Will the revision of the 2009 deficit change the picture and lead to additional measures?
I think the first review last August was a positive but it mainly assessed very preliminary results and the adoption of the legislation. There will be another review in a few weeks. What is essential is to fully meet the requirement of the next review, of the one that will follow, of the third review, the fourth and so on. This is the real test. I think it’s entirely possible to implement the review in full but it doesn’t come automatically.
Which are the biggest
problems of the Greek economy?
The biggest problems of the Greek economy are the same which give the name to the EU pact: stability and growth. Stability is to a very large extent a public finance issue and both taxation and expenditure should be brought under stronger control. Growth depends on the entire economy not only on the public sector.
Some argue that the Greek public sector is too big? Is this a problem?
What is sure is that public expenditures have to be brought under control.
What about tax evasion? How can one deal with a problem such as tax-evasion?
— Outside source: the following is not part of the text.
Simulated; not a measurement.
{"title": "H* + H* → H₂(g), at two neighbouring top atoms (In–H and Ga–H) on H-covered GaN(0001)", "sort": "recombinative desorption", "process": "epitaxy on GaN from the vapour, or its doping, pretreatment or contamination", "equation": "H* + H* → H₂(g)", "surface": "H-covered GaN(0001): the face that ends in Ga. Three top atoms in four bear H. The site is two neighbouring top atoms (In and Ga), which each bear H. In the equation, * marks a group on the surface.", "series": [{"series": "recombinative desorption, as the site's atoms change (reaction: H* + H* → H₂(g); crystal: GaN; face: (0001); cover of the other sites: H; site: two neighbouring top atoms)", "what_changes": "the site's atoms", "here": "at two neighbouring top atoms (In–H and Ga–H), with one top atom in four uncovered"}, {"series": "recombinative desorption, as the reaction changes (crystal: GaN; face: (0001); cover of the other sites: H; site: two neighbouring top atoms; site's atoms: In and Ga)", "what_changes": "the reaction", "here": "H* + H* → H₂(g), at two neighbouring top atoms (In–H and Ga–H), with one top atom in four uncovered"}], "method": {"slab": "The slab has 8 atomic layers, and was built at the bulk's r²SCAN+rVV10 lattice constants. Its lowest two layers are held, as is the underside's ending of H on three dangling bonds in four and BF₃ on the fourth. The top's reconstruction and cover were chosen, and weren't tested against others. For this record DFT relaxed all but the 45 held atoms of the slab's 126 (Ga₄₇InB₃N₄₈H₁₈F₉), in a periodic cell of 11.01 by 11.01 Å at 120° (1.05 nm²) that is 25 Å high.", "dft": "Plane-wave PAW DFT in our DFT code, with a cutoff of 570 eV (around which the plane waves fade out), a 2×2 mesh of k-points shifted from Γ by 0.5 and 0.5 of a step, Gaussian smearing of 0.02 eV and a dipole correction. Each gas is one molecule in a box, at the same cutoff. Structures were converged on r²SCAN+rVV10's own forces, to 0.03 eV/Å unless a doubt says otherwise, by our optimiser, in which a learned potential only chooses the next point. Each energy is then a single point with a search for lower electronic states, magnetic ones included. The values in HSE06-D3(BJ), rev-vdW-DF2, RPBE and ωB97M-V are such single points on r²SCAN+rVV10's structures, and not those methods' own minima or saddles. RPBE has no dispersion term, so can put a state that dispersion binds, as it does a large adsorbed molecule, far too high.", "search": "Paths were searched with the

The review of August expressed some reserves regarding tax evasion. Clearly, to reabsorb tax-evasion is a long process. I know well the example of Italy. Italy has very large tax evasion. To bring the level of tax-evasion down not to zero but to a low level, again takes several years. It’s a complicated issue.
Some argue that there is lack of measures directed towards growth?
This is the most difficult part. I would not say that no measures have been taken but I would say that a lot of efforts are still necessary.
On debt-restructuring. Is such a development possible and under which conditions?
I don’t think that restructuring is an issue. The confidence of the creditors will come back if the program is implemented and in that case, there will be no need of debt-restructuring.
How do you view the reactions of the markets so far? Are they excessive?
Markets tend always to exaggerate, both optimism and pessimism. They have been much optimistic for too long, they have been pessimistic in the spring, the situation has improved, markets remain nervous, I think that in the end if the action of implementing the program proceeds successfully, markets will be fully convinced. My sense is that the key issue is to implement the program as it was agreed in May and this is the decisive test.
How do you view the EU? Has it stood up to the challenges?
I think 2010 was a very difficult year but the EU has proved the ability to manage the crisis.